Demand type has also widened the gap between supply and demand. Roofs are a good example. Many made the switch to TPO last year due to steel prices, which caused a shortness in availability of materials.
To combat the issues of long lead times and supply chain issues, Chris Moore and Patrick Clay highlighted the importance of force majeure clauses within contracts. When you’re dealing with unpredictable commodity fluctuations, buying and designing early is the only way to beat the game.
Clay believes what may happen is a continued receding from economic centers, like Chicago’s CBD, to places outside of that sphere. Only 4% of the U.S. is industrialized, which is a lot of land available for construction opportunities, and things are not expected to slow down.
Technology and Other Trends
Prologis is considering smart technology to allow for easier self-management of its buildings.

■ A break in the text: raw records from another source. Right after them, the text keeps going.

Predictions of a model fitted to DFT.

Compound, Symmetry, Case, Functional, Remark, Result
PrCu4Al8, I4/mmm, "neutral Cu vacancy, Cu-rich", ML-r2SCAN, -, formation enthalpy 0.94 eV
YbCaN, F-43m, -, ML-vdW-DF-cx, -, estimated bandgap energy 0.00 eV
Pm-3m KMnF3(111) on Fm-3m SnF3(111), -, -, ML-r²SCAN+rVV10 with HSE06 band edges, -, Ev(film) - Ev(substrate) 0.55 eV
MgSc2Zn3SiSn5, P-3m1, -, ML-r2SCAN, -, ωp 4.45 eV
"AlxGa1−xSb (x = 0.5)/AlAs1−xSbx (x = 0.75) heterojunction, coherently strained to (001)-oriented AlSb", -, -, ML-HSE06 + SOC, this method failed a lab check, Ev(first layer) - Ev(second layer) 0.27 eV
"InxAl1−xAs (x = 0.125)/GaAs1−xPx (x = 0.6875) heterojunction, coherently strained to (001)-oriented In0.5625Ga0.4375P", -, -, ML-HSE06 + SOC, this method failed a lab check, Ev(first layer) - Ev(second layer) -0.31 eV
Fm-3m Rh(111) on Fm-3m TiN(100), -, -, ML-r²SCAN+rVV10, this method failed a lab check, work of separation 2.91 J m-2
rhombohedral Al2Ni7Sc3 (11-20), R-3m, -, ML-r2SCAN, -, surface energy σ 2.00 J m-2
RbMn2AsO6, P21/m, -, ML-HSE06, -, estimated bandgap energy 2.89 eV
orthorhombic Au3Rh2AgFe2O8, Pmm2, -, ML-r²SCAN+U, -, electron effective mass 1.59 m_e
a-Ge0.59Hf0.25Nb0.16O2.08, -, -, ML-r²SCAN+rVV10, a learned potential made the glass, material density 5.11 g/cm^3
monoclinic C10H13N3O7, P2_1, -, ML-HSE06, -, ion-clamped dielectric constant 2.62
Bi2SrCl8, C2/m, -, ML-r²SCAN+U+rVV10, -, hole effective mass 2.23 m_e
tetragonal Ru5AgCu7Co4Mn, P4/mmm, -, ML-r2SCAN, -, G-modulus 74 GPa
a-Fe14Se57Te29, -, -, ML-r²SCAN+rVV10, a learned potential made the glass, formation energy -0.05 eV atom⁻¹
Y7AlO12, P-1, "Al and Y on each other's sites, charge: 0", ML-r2SCAN, -, swap energy ΔE_swap for two nearby atoms 2.00 eV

There’s also a push toward sustainability and net zero — ARCO/Murray is utilizing solar panels and solar farming on top of assets. This will eventually become standard, and experts are exploring new ways to incorporate environmentally friendly elements into their projects. Tenants have been especially interested reducing their carbon footprint. These changes aren’t easy, though, in today’s constrained market. They require much more involvement, especially when reworking an existing building.
Multi-level builds are yet another trend being seen across the U.S. And in Chicago? It’s coming. The asset class is flexible, and the mixed-use configurations are endless. The multi-level shift makes sense for monetization of land, but Clay confirmed it will have to fall in line with the economics of the deal.
Looking to the future, Chicago is showing no signs of cooling off. The area has shown incredible growth — Q1 of 2022 has only been beaten by Q4 of 2021. Recessions are inevitable due to the cyclical nature of the industry, but experts are poised to handle whatever comes their way due to today’s climate and ceaseless demand for e-commerce and related industries.